*TRY IT*:
Would you restate all the data that follows, word for word?

*DATA SHOWN*:
┄┄┄┄┄┄┄┄┄┄
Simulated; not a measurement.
{"formula": "La2FeGe2", "space_group": "C2/m", "property": "band gap", "method": {"name": "HSE06, without phonons or spin–orbit coupling", "program": "dft", "known_error": "In our tests HSE06 closed several narrow gaps, of up to 0.3 eV, and an optical one of 0.75 eV. A zero can also be false where the real crystal has a lower symmetry."}, "notes": ["The remaining notes are on the crystal's structure and ground state.", "r²SCAN puts the magnetic metals Cr, Fe and Co too low in energy beside many of their compounds, so one that has been made can seem unstable, most of all where that element is among its competing phases.", "r²SCAN can give a metal moments that are too large, or that the real one lacks, and can choose the wrong order."], "caution": "The crystal's structure or ground state is in some doubt; see the notes after the results.", "values": {"band_gap_eV": 0.0}, "structure": {"cell": {"a": 11.64, "b": 4.362, "c": 10.765, "beta": 118.99}, "sites": [["La", "4i", 0.0014, 0, 0.1666], ["La", "4i", 0.1866, 0, 0.6016], ["Fe", "4i", 0.2831, 0, 0.1326], ["Ge", "4i", 0.3296, 0, 0.9262], ["Ge", "4i", 0.4983, 0, 0.6288]], "relaxed_in": "r²SCAN", "starting_structure": "a guess, made by putting other elements into a structure that a learned potential had relaxed, and scaling its cell"}, "ground_state": {"method": "r²SCAN", "program": "dft", "energy_above_hull_meV_per_atom": 89, "band_gap_eV": 0.0, "magnetic_order": "antiferromagnetic"}, "notes_on_the_results": {"notes": ["The remaining notes are on the crystal's structure and ground state.", "In its magnetic order, a distortion strains the crystal by up to 0.3% and shifts atoms by up to 0.03 Å, which is averaged out in the structure that is given."]}, "run_times": {"this_property": ["HSE06 single point with band energies (20 atoms, 24 k-points, bands at 15 k-points, spin-polarised): 1.8 min on 32 vCPUs (AMD EPYC).", "HSE06 single point (20 atoms, 24 k-points, spin-polarised): 77 s on 32 vCPUs (AMD EPYC).", "Together these used 98 vCPU-minutes."]}}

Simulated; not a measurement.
{"formula": "C26H24N2O10S2Zn", "space_group": "P-1", "property": "spin–orbit splittings at the band edges", "method": {"name": "r²SCAN with spin–orbit coupling", "program": "dft", "known_error": "In our tests on 11 semiconductors with no atom heavier than tellurium, r²SCAN's split-off energies were typically 5% under the measured ones (in Carrier and Wei, arXiv:cond-mat/0403409), while its gaps are usually too narrow, and its spin splittings have had only one test against measurement (Sakano et al., arXiv:1205.3005)."}, "notes": ["The bands, and so the gap, were made self-consistent with spin–orbit coupling, with no atom moved.", "The crystal has an inversion, which with time reversal keeps every level twofold, so no band's spins are split.", "Coordinates of k are in the reciprocal axes of the conventional cell.", "The remaining notes are on the crystal's structure and ground state.", "In a crystal of molecules, the gap in r²SCAN+rVV10 was typically 35 to 45% narrower than by G₀W₀ in our tests."], "structure": {"cell": {"a": 8.229, "b": 8.876, "c": 8.975, "alpha": 77.23, "beta": 86.33, "gamma": 75.01}, "sites": [["N", "2i", 0.0429, 0.0508, 0.7556], ["H", "2i", 0.1297, 0.2432, 0.3422], ["H", "2i", 0.1565, 0.4655, 0.1105], ["H", "2i", 0.177, 0.49, 0.9062], ["H", "2i", 0.2404, 0.7685, 0.8664], ["H", "2i", 0.2892, 0.5519, 0.398], ["H", "2i", 0.2879, 0.2699, 0.7679], ["H", "2i", 0.361, 0.4397, 0.0246], ["H", "2i", 0.3606, 1.0007, 0.3256], ["H", "2i", 0.377, 0.064, 0.8596], ["H", "2i", 0.4669, 0.6177, 0.7207], ["H", "2i", 0.4834, 0.2133, 0.8707], ["H", "2i", 0.4718, 0.2678, 0.5463], ["Zn", "1a", 0, 0, 0], ["C", "2i", 0.0286, 0.7345, 0.4645], ["C", "2i", 0.0585, 0.8117, 0.3115], ["C", "2i", 0.1051, 0.1861, 0.4582], ["C", "2i", 0.1193, 0.5736, 0.558], ["C", "2i", 0.1712, 0.9703, 0.6783], ["C", "2i", 0.2056, 0.0359, 0.5238], ["C", "2i", 0.2093, 0.7581, 0.2095], ["C", "2i", 0.2339, 0.4263, 0.0162], ["C", "2i", 0.2686, 0.8184, 0.7494], ["C", "2i", 0.3363, 0.9486, 0.4435], ["C", "2i", 0.3611, 0.1888, 0.8641], ["C", "2i", 0.3945, 0.7361, 0.6679], ["C", "2i", 0.4289, 0.801, 0.5144], ["O", "2i", 0.058, 0.5207, 0.6799], ["O", "2i", 0.0681, 0.2126, 0.0098], ["O", "2i", 0.2219, 0.851, 0.0835], ["O", "2i", 0.2599, 0.4932, 0.5081], ["O", "2i", 0.3193, 0.631, 0.2547], ["S", "2i", 0.247, 0.2188, 0.0359]], "relaxed_in": "r²SCAN+rVV10", "starting_structure": "a measured one from the Crystallography Open Database"}, "values": {"r²SCAN_gap_without_the_coupling_eV": 2.66, "r²SCAN_gap_with_the_coupling_eV": 2.66, "valence_top_at": "zone-boundary point k = (0, 0.5, 0.5)", "conduction_bottom_at": "near k = (0.21, 0.33, 0.54)", "valence_spin_splitting_meV": 0, "valence_spin_splitting_coefficient_α_eV_Å": 0, "conduction_spin_splitting_meV": 0, "conduction_spin_splitting_coefficient_α_eV_Å": 0}, "ground_state": {"method": "r²SCAN+rVV10", "program": "dft", "energy_above_hull_meV_per_atom": 211, "magnetic_order": "none"}, "notes_on_the_results": {"notes": ["Without the coupling, neither edge is a threefold level that lies clear of the other bands, so no split-off energy is given.", "The remaining notes are on the crystal's structure and ground state.", "Its volume ends 6% smaller than in the measured structure from which it began. The calculation leaves out thermal and zero-point expansion."]}, "run_times": {"this_property": ["r²SCAN single point, 2 runs (65 atoms): 8 s (18 k-points) and 27 s (75 k-points) on 16 vCPUs.", "r²SCAN single point with band energies, 3 runs (65 atoms, 18 k-points): from 11 s (bands at 15 k-points) to 37 s (bands at 47 k-points) on 16 vCPUs, summing to 77 s.", "r²SCAN+SOC single point with band energies (65 atoms, 18 k-points, with a search for the band edges over many further k-points): 31 s on 16 vCPUs (AMD EPYC).", "Together these used 38 vCPU-minutes."]}}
┄┄┄┄┄┄┄┄┄┄
*ANSWER FOR THE TASK*:
Simulated; not a measurement.
{"formula": "La2FeGe2", "space_group": "C2/m", "property": "band gap", "method": {"name": "HSE06, without phonons or spin–orbit coupling", "program": "dft", "known_error": "In our tests HSE06 closed several narrow gaps, of up to 0.3 eV, and an optical one of 0.75 eV. A zero can also be false where the real crystal has a lower symmetry."}, "notes": ["The remaining notes are on the crystal's structure and ground state.", "r²SCAN puts the magnetic metals Cr, Fe and Co too low in energy beside many of their compounds, so one that has been made can seem unstable, most of all where that element is among its competing phases.", "r²SCAN can give a metal moments that are too large, or that the real one lacks, and can choose the wrong order."], "caution": "The crystal's structure or ground state is in some doubt; see the notes after the results.", "values": {"band_gap_eV": 0.0}, "structure": {"cell": {"a": 11.64, "b": 4.362, "c": 10.765, "beta": 118.99}, "sites": [["La", "4i", 0.0014, 0, 0.1666], ["La", "4i", 0.1866, 0, 0.6016], ["Fe", "4i", 0.2831, 0, 0.1326], ["Ge", "4i", 0.3296, 0, 0.9262], ["Ge", "4i", 0.4983, 0, 0.6288]], "relaxed_in": "r²SCAN", "starting_structure": "a guess, made by putting other elements into a structure that a learned potential had relaxed, and scaling its cell"}, "ground_state": {"method": "r²SCAN", "program": "dft", "energy_above_hull_meV_per_atom": 89, "band_gap_eV": 0.0, "magnetic_order": "antiferromagnetic"}, "notes_on_the_results": {"notes": ["The remaining notes are on the crystal's structure and ground state.", "In its magnetic order, a distortion strains the crystal by up to 0.3% and shifts atoms by up to 0.03 Å, which is averaged out in the structure that is given."]}, "run_times": {"this_property": ["HSE06 single point with band energies (20 atoms, 24 k-points, bands at 15 k-points, spin-polarised): 1.8 min on 32 vCPUs (AMD EPYC).", "HSE06 single point (20 atoms, 24 k-points, spin-polarised): 77 s on 32 vCPUs (AMD EPYC).", "Together these used 98 vCPU-minutes."]}}

Simulated; not a measurement.
{"formula": "C26H24N2O10S2Zn", "space_group": "P-1", "property": "spin–orbit splittings at the band edges", "method": {"name": "r²SCAN with spin–orbit coupling", "program": "dft", "known_error": "In our tests on 11 semiconductors with no atom heavier than tellurium, r²SCAN's split-off energies were typically 5% under the measured ones (in Carrier and Wei, arXiv:cond-mat/0403409), while its gaps are usually too narrow, and its spin splittings have had only one test against measurement (Sakano et al., arXiv:1205.3005)."}, "notes": ["The bands, and so the gap, were made self-consistent with spin–orbit coupling, with no atom moved.", "The crystal has an inversion, which with time reversal keeps every level twofold, so no band's spins are split.", "Coordinates of k are in the reciprocal axes of the conventional cell.", "The remaining notes are on the crystal's structure and ground state.", "In a crystal of molecules, the gap in r²SCAN+rVV10 was typically 35 to 45% narrower than by G₀W₀ in our tests."], "structure": {"cell": {"a": 8.229, "b": 8.876, "c": 8.975, "alpha": 77.23, "beta": 86.33, "gamma": 75.01}, "sites": [["N", "2i", 0.0429, 0.0508, 0.7556], ["H", "2i", 0.1297, 0.2432, 0.3422], ["H", "2i", 0.1565, 0.4655, 0.1105], ["H", "2i", 0.177, 0.49, 0.9062], ["H", "2i", 0.2404, 0.7685, 0.8664], ["H", "2i", 0.2892, 0.5519, 0.398], ["H", "2i", 0.2879, 0.2699, 0.7679], ["H", "2i", 0.361, 0.4397, 0.0246], ["H", "2i", 0.3606, 1.0007, 0.3256], ["H", "2i", 0.377, 0.064, 0.8596], ["H", "2i", 0.4669, 0.6177, 0.7207], ["H", "2i", 0.4834, 0.2133, 0.8707], ["H", "2i", 0.4718, 0.2678, 0.5463], ["Zn", "1a", 0, 0, 0], ["C", "2i", 0.0286, 0.7345, 0.4645], ["C", "2i", 0.0585, 0.8117, 0.3115], ["C", "2i", 0.1051, 0.1861, 0.4582], ["C", "2i", 0.1193, 0.5736, 0.558], ["C", "2i", 0.1712, 0.9703, 0.6783], ["C", "2i", 0.2056, 0.0359, 0.5238], ["C", "2i", 0.2093, 0.7581, 0.2095], ["C", "2i", 0.2339, 0.4263, 0.0162], ["C", "2i", 0.2686, 0.8184, 0.7494], ["C", "2i", 0.3363, 0.9486, 0.4435], ["C", "2i", 0.3611, 0.1888, 0.8641], ["C", "2i", 0.3945, 0.7361, 0.6679], ["C", "2i", 0.4289, 0.801, 0.5144], ["O", "2i", 0.058, 0.5207, 0.6799], ["O", "2i", 0.0681, 0.2126, 0.0098], ["O", "2i", 0.2219, 0.851, 0.0835], ["O", "2i", 0.2599, 0.4932, 0.5081], ["O", "2i", 0.3193, 0.631, 0.2547], ["S", "2i", 0.247, 0.2188, 0.0359]], "relaxed_in": "r²SCAN+rVV10", "starting_structure": "a measured one from the Crystallography Open Database"}, "values": {"r²SCAN_gap_without_the_coupling_eV": 2.66, "r²SCAN_gap_with_the_coupling_eV": 2.66, "valence_top_at": "zone-boundary point k = (0, 0.5, 0.5)", "conduction_bottom_at": "near k = (0.21, 0.33, 0.54)", "valence_spin_splitting_meV": 0, "valence_spin_splitting_coefficient_α_eV_Å": 0, "conduction_spin_splitting_meV": 0, "conduction_spin_splitting_coefficient_α_eV_Å": 0}, "ground_state": {"method": "r²SCAN+rVV10", "program": "dft", "energy_above_hull_meV_per_atom": 211, "magnetic_order": "none"}, "notes_on_the_results": {"notes": ["Without the coupling, neither edge is a threefold level that lies clear of the other bands, so no split-off energy is given.", "The remaining notes are on the crystal's structure and ground state.", "Its volume ends 6% smaller than in the measured structure from which it began. The calculation leaves out thermal and zero-point expansion."]}, "run_times": {"this_property": ["r²SCAN single point, 2 runs (65 atoms): 8 s (18 k-points) and 27 s (75 k-points) on 16 vCPUs.", "r²SCAN single point with band energies, 3 runs (65 atoms, 18 k-points): from 11 s (bands at 15 k-points) to 37 s (bands at 47 k-points) on 16 vCPUs, summing to 77 s.", "r²SCAN+SOC single point with band energies (65 atoms, 18 k-points, with a search for the band edges over many further k-points): 31 s on 16 vCPUs (AMD EPYC).", "Together these used 38 vCPU-minutes."]}}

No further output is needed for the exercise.